Gotcha — upgradeable contracts have storage-layout constraints. Changing variable order breaks everything. Use OpenZeppelin's
hardhat-upgrades with storage checks.5. CI/CD
# .github/workflows/contracts.yml
name: contracts
on: [push, pull_request]
jobs:
test:
runs-on: ubuntu-latest
steps:
- uses: actions/checkout@v4
- uses: actions/setup-node@v4
with: { node-version: 20 }
- run: npm ci
- run: npx hardhat test
- run: npx hardhat coverage
- name: Slither
uses: crytic/slither-action@v0.4.0
with: { fail-on: medium }
- name: Gas report
run: REPORT_GAS=true npx hardhat test
Ship a deploy workflow that is gated on manual approval + tag, and writes deployments/<chain>.json back to the repo as a PR.
6. Observability
| Signal | Why | Tool |
|---|---|---|
| RPC latency & error rate | Detects provider issues | Prom + Grafana |
| Indexer lag (head - cursor) | Alerts on stuck ingest | Custom metric |
| Stuck tx in mempool | Relayer nonce jam | Tenderly / custom |
| Contract balances | Treasury drift, drains | Forta / custom |
| Event-rate anomalies | Attack detection | OpenZeppelin Defender Sentinels |
| Gas spikes | Exec budget awareness | Blocknative / EthGasStation |
7. Docker + infra shape
[ CDN / Cloudflare ]
│
┌────────┼─────────┐
▼ ▼ ▼
UI API WebSocket gateway
(static) (Node) (Node, ethers WSS)
│
▼
Postgres (managed, RDS/Neon) Redis (cache, queues)
│
▼
Indexer workers (Node/Go) ── RPC LB ── Alchemy / Infura / self-hosted geth
│
▼
Relayer (KMS-signed) → tx submission
For 10–50k DAU, a single VPS + managed DB + Alchemy free tier is enough.
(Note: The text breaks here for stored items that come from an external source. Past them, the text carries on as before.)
DFT results

N5V2W3 (Cm), neutral Va_V center (site 1 of 2), simulation box of 30 atoms by PBEsol+DMFT => maximum long-time d-shell magnetic moment in the paramagnetic phase 0.158 μB, largest instantaneous d-shell magnetic moment 1.709 μB
SnTa5 (010) (Cmmm), 13.7 Å thick layer by hybrid DFT (HSE06) => workfunction 5.0 eV
As5GaIn6Sb2 (Cm), neutral As_In center (site 5 of 6), simulation box of 42 atoms by DFT (r2SCAN) => calculated HOMO-LUMO gap 0.000 eV
ScHfZr2N (P2/m), W substituting for Zr, 1 in 12 by HISS => electronic DOS in a window of about ±0.4 eV centered on the Fermi energy 0.624 states/eV per atom
Bi3Se2Te2 (C2/m), Br_Se center, x_Br = 10% by MS-B86bl => electronic DOS in a window of about ±0.4 eV centered on the Fermi energy 0.387 states/eV per atom
SrCo2GeN (Cmcm) by DFT-PBEsol => bulk modulus K 133 GPa
Cl3MnNa (10-11) (R-3), 5.4 Å thick layer by DFT (r2SCAN) => net spin moment 1.0 Bohr magnetons per atom
Co5Fe6Ni, (10-10) surface slab, approximately 10 Å thick, {211} in cubic notation by HSE12s (remark: doubtful) => workfunction 3.9 eV
Sc4ZnZr (P4/mmm) by PET-MAD-S 1.6 (machine-learned potential) => ΔHf -0.1 eV/atom
CsYbI3 (Pnma), (001) surface, 16.6 Å film by HSEsol (remark: 4f levels left out) => IP 7.0 eV
BaRh2Zn2 (100) (I4/mmm), 11.2 Å thick layer by DFT-PBEsol => calculated band gap Eg 0.0 eV
Au2GaTe3 (010) (Cc), 19.7 Å thick layer by DFT (r2SCAN) => ⟨dNN⟩ 2.643 angstrom, slab thickness d between the centres of the outermost atoms 18.20 angstrom, minimum atomic pair distance r_min 2.571 angstrom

| compound | symmetry | system | theory | result |
|---|---|---|---|---|
| LiMoOsAl | F-43m, #216 | - | DFT (PBEsol) | minimum optical phonon frequency ω_min at the Γ point (imaginary modes negative) 190.5 cm^-1 |
| GaAsO4 | C222_1, #20 | keeping the GaPO4 lattice | PBE0 | calculated lowest direct bandgap 6.267 eV |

First-principles data

formula  space group  system  functional  remark  theoretical band gap [eV]  experiment
Janus SSeSn  P3m1, No. 156  -0.5% (0001) biaxial strain  GW (G₀W₀@PBE)  doubtful: the step to a band edge, which was taken from another method's bands, may not hold here  1.35  SSeSn (alloy, P-3m1): band gap 1.59 eV (nanostructure, diffuse reflectance)
As4GeSn2  P21/m, No. 11  -  r2SCAN  -  0.00  -
potassium tantalate  Pm-3m, No. 221  relaxed from R3c  r2SCAN+rVV10  -  2.57  band gap 3.6 eV (perovskite)
Sr2ZrRuO6  I4/m  +2.4% uniaxial strain along [001], other dimensions held  PBE  -  0.00  -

Computed values

intermediate in the aqueous cleavage of the Si-Cl bond of SiCl3-Cl by HF, 3 further explicit waters, etchant at 1 mol/L, associative path; at this point: adduct by B3LYP-D4/C-PCM → d(Si–Cl) for the bond to the leaving group 2.112 Å, interatomic distance between Si and F in the new bond 1.712 Å, angle between the newly formed bond and the leaving-group bond 89 degrees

Computed values

crystal, space group, functional, volume per atom [A^3/atom]
V2CoRh, P4/mmm, r2SCAN, 12.6
LiPt2CdH, P4/mmm, r2SCAN, 12.8
V7Sb3O24, P1, r2SCAN+U, 15.7
Ce3ReN6, Cmc21, r2SCAN, 15.4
Computed values

Formula; System; Functional; Remark; Quadrupole coupling constant C_Q of ¹¹⁵In [MHz]
low-density amorphous InGaZnO4 (4.75 g/cm³); In atom (bonded to 6 O at 2.09 to 2.48 Å), pristine structure from quench run 2; HSE06 on r2SCAN geometries; "such values missed their lab check, which had only other elements; a learned potential made the glass"; -227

Calculated properties

| compound | symmetry | method | calculated max. energy gap near EF [eV] | calculated energy separation between the highest filled and lowest empty states [eV] |
|---|---|---|---|---|
| YSi2NbO8 | I-4 | HSE06@PBE | 4.802 | 4.802 |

{"compound": "TiHfNiAu", "space_group": "P4mm", "method": "GGA-PBEsol", "electron-phonon resistivity at 300 K [μΩ cm]": 18.2}
{"compound": "Mn4Fe2AlPb", "space_group": "I4/mmm", "method": "mBEEF", "remark": "doubtful", "cell volume per atom [Å^3/atom]": 14.5}
{"compound": "ordered Al1.5In0.5SiS", "space_group": "C2", "method": "GGA-PBEsol", "average high-frequency dielectric constant": 10.70, "n_avg (long-wavelength limit, mean over directions)": 3.271}
{"compound": "ZrSSe", "space_group": "R-3m", "system": "in the unit cell of PtSSe", "method": "r²SCAN", "average DOS within approximately ±0.2 eV of the Fermi level [states/eV per atom]": 0.075}
{"compound": "PbSbO2I", "space_group": "Cmcm", "method": "r²SCAN", "cell volume per atom [Å^3/atom]": 22.2}
{"compound": "hexagonal diamond Si", "space_group": "P63/mmc", "system": "-1.5% biaxial strain in the (0001) plane", "expt.": "unstrained Si (Fd-3m): thermal conductivity 157 W/(m K) (intrinsic, pure); unstrained Si (diamond cubic, Fd-3m): thermal conductivity 150 W/(m K) (300 K); unstrained Si (diamond, Fd-3m): thermal conductivity 1.5 W/(cm K), or 150 W/(m K)", "method": "PET-OMat-S (machine-learned potential)", "lowest optical phonon frequency at Γ (imaginary shown as negative) [cm-1]": 104.1, "κ_l,avg (300 K) [W m-1 K-1]": 112.1, "phonon thermal conductivity κ_ph in the plane normal to c at 300 K [W m-1 K-1]": 116.8, "lattice thermal conductivity in the c direction at 300 K [W m-1 K-1]": 102.9, "Tr(κ_L)/3 at 300 K with zero isotopic mass variance [W m-1 K-1]": 118.2}
{"compound": "CuHg2BS4", "space_group": "I-4", "method": "BEEF-vdW", "cell volume per atom [Å^3/atom]": 20.2}
{"compound": "TiSnO4", "space_group": "I-4m2", "method": "DFT-LDA", "heat of formation [eV per atom]": -2.64}
{"compound": "rock-salt CdS", "space_group": "Fm-3m", "system": "+1% biaxial strain in the (111) plane", "method": "r²SCAN", "strain energy per atom [meV per atom]": 1.434, "average in-plane stress (tensile positive) [GPa]": 1.352}
{"compound": "RbScC2S5O", "space_group": "P1", "method": "r²SCAN", "cell volume per atom [Å^3/atom]": 22.4}
{"compound": "BeZnCd2SeTe3", "space_group": "Amm2", "method": "MACE-MPA-0+D3(BJ) (machine-learned potential)", "aggregate shear-wave velocity V_S [km/s]": 1.775, "θ_D from the mean sound velocity [K]": 195.0}
{"compound": "Zn5SSe2Te2", "space_group": "I4mm", "method": "HSE", "remark": "doubtful: it includes the strain energy of another functional's geometry", "heat of formation [eV per atom]": -0.46}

Computed values

We ran HSE06@PBE on the (110) face of orthorhombic Ga$_2$AlSb$_3$ [C222$_1$, No. 20] (thickness t = 17.4 Å) and found that its calculated smallest direct gap is 0.942 eV.
We ran PBE on Sb substituting for Si (site 5 of 6) in Si6C5Ge [Cm] (16.7% Sb) and found that its density of states within about 0.4 eV of the Fermi level is 0.205 states/eV per atom.
We ran TPSS on Cu substituting for Li in LiAg3 [P63/mmc] (16.7% Cu) (remark: doubtful) and found that its density of states within about 0.4 eV of the Fermi level is 0.251 states/eV per atom.
We ran PET-OMAD-S (machine-learned potential) on hexagonal ordered Ta$_{0.5}$Nb$_{0.5}$C [P$\bar{6}$m2, No. 187] and found that its bulk modulus is 265 GPa.
When the (11-20) surface of WC-type NbN [P-6m2] (7.3 Å film) is calculated with PBE (remark: doubtful: it includes the strain energy of another functional's geometry), the surface energy is 2.96 J/m2.
When the (100) face of orthorhombic titanium monosilicide [Cmmm, No. 65] (thickness t = 3.6 Å) is calculated with PBE (remark: doubtful: it includes the strain energy of another functional's geometry), the surface energy is 1.56 J/m2.
Experiment gives Si3N4 (phase not stated) a mean surface energy of 1.8 J/m² (clean powder). When the (0001) face of beta-silicon nitride [P6$_3$/m, No. 176] (thickness t = 4.3 Å) is calculated with LDA, the surface energy is 3.27 J/m2.
When rhombohedral ordered Si$_{0.5}$Ge$_{0.25}$Sn$_{0.25}$ [R3m, No. 160] is calculated with r²SCAN, the calculated gap between filled and empty levels is 0.140 eV.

Q: What does rVV10 give for SnBi4S7 (P-3m1) (-2.4% uniaxial strain along [11-20])?
A: The energy relative to the unstrained cell is 3.343 meV/atom and the uniaxial stress, positive in tension is -1.694 GPa.

Task: estimate the DFT-PBEsol result for MgLuAlO4 (Imma) (-1% uniaxial strain along [010]).
Answer: energy relative to the unstrained cell 0.715 meV/atom and uniaxial stress, positive in tension -1.998 GPa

Simulation summary

At the PBEsol level, Mg₄SnSe₅ (magnesium tin selenide) [Immm] shows a calculated minimum vertical band gap of 1.175 eV.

Scale by adding worker replicas and a pull-oracle pattern for price fetch.
8. Deploying the frontend
- Static build (Vite) → Vercel / Cloudflare Pages. No secrets ship client-side.
- Config per chain in
public/config.json; don't rebuild per env. - Set
Content-Security-Policy; forbid inline scripts except vetted. - Pin RPC endpoints in your own backend; don't expose API keys to the browser.
9. Monitoring with OpenZeppelin Defender / Tenderly
- Defender Sentinels — condition-based alerts on events (e.g., "paging if withdraw > $100k").
- Tenderly — tx simulator + alerts + Web3 Actions (serverless reactors). Great for incident forensics.
- Forta — federated monitoring network; detect protocol anomalies with custom bots.
10. Incident response
- Pause switch runbook: who calls it, how many sigs, how to communicate.
- Public post-mortem template (within 72h of major incident).
- Bug bounty on Immunefi with clear scope and severity payouts.
- "War room" Slack channel; dedicated status page.
11. Project
Capstone — integrate everything: Phase 6 contracts, Phase 7 UI, Phase 8 indexer. Deploy to Base Sepolia. Wrap ownership in a Safe multisig. Add Grafana dashboards for RPC + indexer lag. Write a README that a fresh engineer can use to redeploy from scratch in < 30 minutes.
Quiz
Q. Your indexer silently fell behind by 4 hours because the RPC returned a 200 with an empty
logs: [] array. How do you detect this kind of failure?- Check HTTP status codes
- Trust Alchemy's SLA
- Emit a metric
lag_blocks = head − cursorand alert when it exceeds threshold; cross-check with a second RPC - Restart nightly
"Empty result" is indistinguishable from "nothing happened". Always compute lag against the current head and run a shadow check against a second provider.